Now, we have to properly season this hunk of meat, or it won’t taste to special. The method I am about to give you is an award winning recipe that was passed to me from an old friend that used to do the bbq competition circuit and is now a caterer. You can use as much of this or as little as you want, but if you do it like I say, you won’t be disappointed!
The flat is best sliced and the point is best pulled.
Course black pepper
Fiesta brisket rub – (any rub is fine, store bought or homemade)
Knor’s Beef base (granular)
Buttermilk ranch dressing -POWDER!
County Bob’s Steak Sauce – Use your favorite steak sauce here, but stray from A1 Sauce. You can get Bob’s at Wal Mart.
Ok, get the smoker fired up and you want a grate temp of 225-250. Sprinkle pepper and brisket rub liberally on brisket covering 100%. ALL OTHER INGREDIENTS WILL BE USED LATER.
Smoke brisket with FAT CAP UP until you hit an internal temp of 145*. This is the temp where you won’t get much more smoke penetration into the meat.
Pull brisket from smoker. It should be a nice dark brown with some blackening taking place. Sprinkle pepper, rub, beef base, garlic, and powdered ranch over both sides. Now don’t go crazy here with amounts! I usually make one easy pass with each ingredient and make sure that you don’t over do the powdered ranch. Once both sides are done, you want to place foil under the brisket, and add the steak sauce. Again, don’t over do it here! Just pour a small stream right down the middle. Don’t spread it, just get it on top.
Now wrap it and remember which side is the fat cap because you want to continue cooking it with the fat cap up.
Cook it until you hit 190* internal.
Pull it out and let it cool for 30 min/hour. After wards open the foil. You don’t want to lose the juices- in fact, pour the juice into a jar or bowl and reserve.

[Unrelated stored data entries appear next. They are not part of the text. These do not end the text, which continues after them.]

Pt4Ni (I4/m) by PBEsol => magnetization M 0.2 μB/atom
SmRbSe2 (R-3m) by r2SCAN => magnetization M 1.2 μB/atom
(100) Al2Ga2Mn3 surface (C2/m), 8.1 Å film by PBEsol => magnetization M 1.0 μB/atom
FeMnCo2Ni8 (P-31m) by r2SCAN => magnetization M 1.3 μB/atom
FeCoPt4Ni2 (I4/mmm), (100) surface, 5.7 Å film by HSE06 (remark: doubtful: the cells may be in different spin or electronic states, so their differences needn't come from the stated change) => magnetization M 1.2 μB/atom
(11-20) CrZnLa2O6 surface (R-3), 5.5 Å film by r2SCAN => magnetization M 0.2 μB/atom
(100) CoIr2Mo surface (I4/mmm), 3.8 Å film by vdW-DF-cx => magnetization M 0.5 μB/atom
(100) Ruddlesden–Popper TiPrNaO4 surface, 3.7 Å film by r2SCAN => magnetization M 0.3 μB/atom
PtFeO2 (R-3m) by r2SCAN+rVV10 => magnetization M 1.2 μB/atom
(110) NiK2O2 surface (I4/mmm), 11.1 Å film by PBEsol+U => magnetization M 0.4 μB/atom
(11-20) NiPdCo4 surface (P-6m2), 6.3 Å film by r2SCAN => magnetization M 1.5 μB/atom
ZrCrCN (R3m) by r2SCAN (remark: not the ground state) => magnetization M 0.7 μB/atom
Au3V (P63/mmc) by r2SCAN (remark: not the ground state) => magnetization M 0.8 μB/atom
VTe5 (Cmcm), two-dimensional structure, 2 layers by HSE06+D3(BJ) => magnetization M 0.2 μB/atom
OsCsF6 (R-3m) by HSE06 => magnetization M 0.4 μB/atom
CrPO5 (P4/n), two-dimensional structure, 1 layer by optPBE-vdW => magnetization M 0.1 μB/atom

BiCsNb2O7(210) slab (#26), outermost layer half a layer of O, subsurface NbO2, from the bulk band edges
functional: DFT-HSE06
electron affinity: 4.05 eV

Ok, now to carving it. You MUST CUT AGAINST THE GRAIN. If you don’t the meat will be very tough. You want thin cuts in strips. If it starts coming apart like a roast (stringy) then cut the other way and that will be against the grain. The point is the best place to start carving and usually you will cut against the grain easily. Once you get close to the deckle, the grain will change a few times. The deckle is actually two pieces separated by a fat layer. I usually slice in between this fat layer when I get to the deckle and separate the deckle. It is easier to see the grain and cut against it this way, but it can be difficult to find and cut down the fat layer without showing you.
I actually have to cut it in two on my GOSM if I get a full packer. I use to professionally separate point and flat. Now I just take off a portion of fat and leave the rest. Before I wrap it in foil, I put some beef broth over it. Seems to help keep it moist.
Never seem more learned than the people you are with. Wear your learning like a pocket watch and keep it hidden. Do not pull it out to count the hours, but give the time when you are asked. --- Lord Chesterfield
how big a brisket you talking about?